What stands you apart from a lot of bad high school poetry is your ideas. It's clear what you're trying to get across is interesting, but it's in the getting there that sometimes you run into a bit of trouble. But that's okay, because most people don't even have anything interesting to SAY. You can get better at writing, but you can't be made to be interesting.
You use a lot of metaphors I've noticed. That sounds really stupid. "Oh Anna, I see you frequently employ allusions." Geez, sorry. I guess I could delete it, but I don't like to edit myself.
Anyway, be aware that the metaphor that you think is really cool and clever may be perceived as lame or silly. I'm not saying one of yours is, but it's good to be conscious. I'm just trying to make sure you have a keen working filter, the writer's conscience if you will, that checks your ideas. I mean, it's great to just let it flow (and bad to be completely self-conscious), but often writers will fall into the habit of just thinking that every word they shit out is gold after a string of good work, when in reality we should be our own harshest critics.

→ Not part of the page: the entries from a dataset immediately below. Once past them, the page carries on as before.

Computed values

BaSrHf2O6 [P4/mmm], (100) biaxial strain, ε = -2% by DFT-PBEsol (remark: doubtful) -> hole effective mass (harmonic mean over directions) 1.176 m_e
Cd5STe4 [R3m] by DFT-PBE -> atomic volume 34.1 Å^3/atom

{"compound": "Sc2ZrNi2CuSn3", "space_group": "Imm2", "method": "DFT (r2SCAN)", "bulk modulus [GPa]": 108}
{"compound": "MoSc23TeSe23S24", "space_group": "P1", "method": "DFT (r2SCAN)", "bulk modulus [GPa]": 56}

{"compound": "CuGaPCl", "space_group": "R3m", "system": "+4.5% uniaxial strain along [0001]", "method": "DFT-HSE06", "theoretical energy band gap [eV]": 2.3}
{"compound": "cubic BaTiO₃", "system": "under +0.75% shear between [110] and [001]", "method": "DFT-PBEsol", "remark": "doubtful", "lowest Γ-point phonon frequency excluding acoustic modes (imaginary reported as negative) [cm⁻¹]": -179.1}
{"compound": "TiSnS₃Te", "space_group": "P3m1", "system": "+1% biaxial strain parallel to (0001)", "method": "DFT (LDA)", "theoretical energy band gap [eV]": 0.0}
{"compound": "Ba₄BiSb", "space_group": "I4mm", "system": "-1% biaxial strain parallel to (001)", "method": "DFT-PBEsol", "remark": "doubtful", "DOS near EF (about ±0.2 eV) [states/eV per atom]": 0.702}
{"compound": "ordered Sn₀.₅Ge₀.₅Se₂", "space_group": "I4̄", "system": "+1.5% biaxial strain parallel to (001)", "method": "WC", "remark": "doubtful: it relaxed to a cell whose proportions differ from the given one's by over 8%", "conduction-band effective mass [m₀]": 0.19}
{"compound": "SnO₂", "space_group": "P6₂22", "method": "PBE+D3(BJ)", "remark": "doubtful", "hole eff. mass (directional harmonic avg.) [m₀]": 6.477}
{"compound": "Pb₃SSe₂", "space_group": "Immm", "method": "DFT-PBEsol", "theoretical energy band gap [eV]": 0.4}
{"compound": "Ti2Ni2Cu2Al9", "space_group": "P3m1", "system": "+3.38% shear strain between [0001] and [11-20]", "method": "EAM (force field)", "total energy per atom referenced to zero strain [meV per atom]": 0.568, "stress in shear [GPa]": 0.333}
{"compound": "cubic ZrN", "measured": "C44 = 138 GPa (295 K, neutron scattering)", "method": "DFT-PBEsol", "elastic stiffness coefficient c44 [GPa]": 129.0}
{"compound": "ordered Al₂P₀.₅Sb₀.₅Bi", "space_group": "Pmm2", "method": "DFT-PBEsol", "incompressibility [GPa]": 54}
{"compound": "Ag3Cu5O4", "space_group": "Cm", "method": "DFT-PBEsol", "remark": "doubtful: the k-points may have missed a band edge, or a crossing of bands", "conduction-band effective mass [m₀]": 0.99}
{"compound": "MnPdTe2", "space_group": "P-3m1", "system": "-0.5% uniaxial strain along [0001]", "method": "DFT-PBEsol", "DOS near EF (about ±0.2 eV) [states/eV per atom]": 0.533, "spin polarization near the Fermi level [%]": 11.88, "largest on-site spin moment [μB]": 3.495, "total energy per atom referenced to zero strain [meV per atom]": 0.102, "applied uniaxial stress (σ > 0 for tension) [GPa]": -0.319}
{"compound": "PbTiO₃", "space_group": "Pm3̄m", "system": "same cell size and shape as PbZrO₃", "method": "PBE0", "theoretical energy band gap [eV]": 3.5}
{"compound": "NaYIr5Ag5", "space_group": "Cmm2", "method": "PBE+rVV10L", "DOS near EF (about ±0.4 eV) [states/eV per atom]": 0.633}
{"compound": "Ga₆PAs₅", "space_group": "P3m1", "system": "+2.4% biaxial (101̄0) strain at constant perpendicular cell length", "method": "PET-OMAD-S+D3(BJ) (machine-learned potential)", "total energy per atom referenced to zero strain [meV per atom]": 12.64, "average in-plane stress (tensile positive) [GPa]": 3.724}
{"compound": "LaBi₂", "space_group": "Cmmm", "method": "DFT-PBEsol", "formation energy [eV/atom]": -0.8}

Watch that your words don't sound like Avril Lavigne pop songs, and stuff like that, you know? It's often tough to avoid cliches, but you just have to do your best. People tend to dismiss high school poetry if it sounds like it could have been ripped out of the pages of a girl's diary.
One quick way to that is melodrama. There's a fine line you walk with phrases like "Those fucking shoes I wore just to look nicer for you." Again, I'm not saying your poem is melodramatic, or even that the line is bad, I'm just inviting you to always be thinking about stuff like this. If you fall into a groove and you're never challenged, how can you improve, right? It hurts when someone disses something I write, but then I'm glad for it, because it allows me to see something I didn't before, and it grounds arrogance.
Once again, I feel bad for publishing comments full of criticism, but I seriously would not take the time to do this if I wasn't intrigued. Keep writing from the heart, and I'll keep reading.